The following table shows the price movement of some the major oil and gas players over the past week and during the last 6 months.

Company

Last Week

Last 6 Months

XOM

-4.00%

-4.37%

CVX

+1.93%

+6.48%

COP

+1.81%

+5.45%

OXY

-10.86%

-10.97%

SLB

-3.38%

+9.59%

RIG

-5.32%

-2.31%

VLO

-2.79%

+6.44%

TSO

-4.63%

+6.23%

Over the course of last week, ‘The Energy Select Sector SPDR’ was down by 3.01% on doubts over the OPEC output deal. Consequently, investors witnessed heavy selling in most market heavyweights. The worst performer was domestic oil and gas explorer Occidental Petroleum Corp. (NYSE:OXY) whose stock price fell 10.86%.

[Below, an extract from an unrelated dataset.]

Calculations on orthorhombic Ag3PtLa4 [Pmm2] with r2SCAN (remark: elastically unstable) yield an elastic tensor component C11 of 68.5 GPa, an elastic tensor component C12 of 42.6 GPa, an elastic tensor component C13 of 50.4 GPa, an elastic tensor component C22 of 79.0 GPa, an elastic tensor component C23 of 53.6 GPa and an elastic tensor component C33 of 81.1 GPa.
Calculations on tetragonal In2PoSe2 [I41md] with r2SCAN+rVV10 yield an electron occupation of the 5s subshell per indium atom of 1.1, an indium 5s band centre (filled states only, valence band top at zero) of -5.56 eV, an electron occupation of the 5p subshell per indium atom of 1.6, an electron occupation of the 6p subshell per polonium atom of 4.2, a polonium 6p band centre (filled states only, valence band top at zero) of -1.31 eV and an electron occupation of the 4p subshell per selenium atom of 4.5.
With r2SCAN, we obtain for hexagonal InPt2La [P63/mmc] a computed bandgap of 0.00 eV.
Calculations on rhombohedral CoNiLa2O6 [R-3] with r2SCAN+U yield a valence band effective density of states N_v at room temperature of 6.4e+19 cm⁻³, an energy offset ΔE to the next same-spin valence band of 0.03 eV and a depth of the opposite-spin valence-band top below the VBM of 0.58 eV.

But longer-term, over the last 6 months, the sector tracker has gained 7.63%. Oilfield services behemoth Schlumberger Ltd. (NYSE:SLB) was one of the major beneficiaries during this period, experiencing a 9.59% price increase.

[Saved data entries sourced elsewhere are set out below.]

DFT results

* ordered Ga0.5Al0.5F3 in P312: PBE0 energy of formation -3.22 eV per atom
* Ba5AgP3 in P63/mcm: DFT-r2SCAN energy of formation -0.99 eV per atom
* Ac2HPO2 in Cmcm: r²SCAN+D4 energy of formation -2.49 eV per atom
* Lu3Mg2N4 in R-3m: DFT-PBEsol energy of formation -1.38 eV per atom
* TlAcO3 in P21/m: DFT-r2SCAN energy of formation -2.19 eV per atom
* GaSiAsSe in R3m: vdW-DF3-opt2 energy of formation -0.29 eV per atom
* Hf4GeSe9 in R-3m: r²SCAN+rVV10 energy of formation -1.30 eV per atom
* Cs6O in I4/mmm: DFT-r2SCAN energy of formation -0.48 eV per atom
* CsScP2Se6 in P312: r²SCAN+rVV10 energy of formation -0.87 eV per atom
* cristobalite-like BPO4: DFT-r2SCAN energy of formation -2.47 eV per atom
* Si2P2S in Cmc21: r²SCAN+rVV10 energy of formation -0.32 eV per atom
* TbNbO4 in C2/c: DFT-r2SCAN energy of formation -3.48 eV per atom
* Al3BO6 in Pnma: DFT-HSE06 energy of formation -3.00 eV per atom
* Y3CS in C2/m: DFT-PBEsol energy of formation -1.11 eV per atom
* zircon LuVO4: DFT-HSE06 energy of formation -3.10 eV per atom
* Sr2InSbO6 in P21/c: DFT-HSE06 energy of formation -2.22 eV per atom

What’s Next in the Energy World?

With bulk of the Q3 earnings season now behind us, market participants will be again closely tracking the regular weekly releases i.e. the U.S. government data on oil and natural gas. Energy traders will also be focusing on the Baker Hughes data on rig count and the upcoming Presidential election.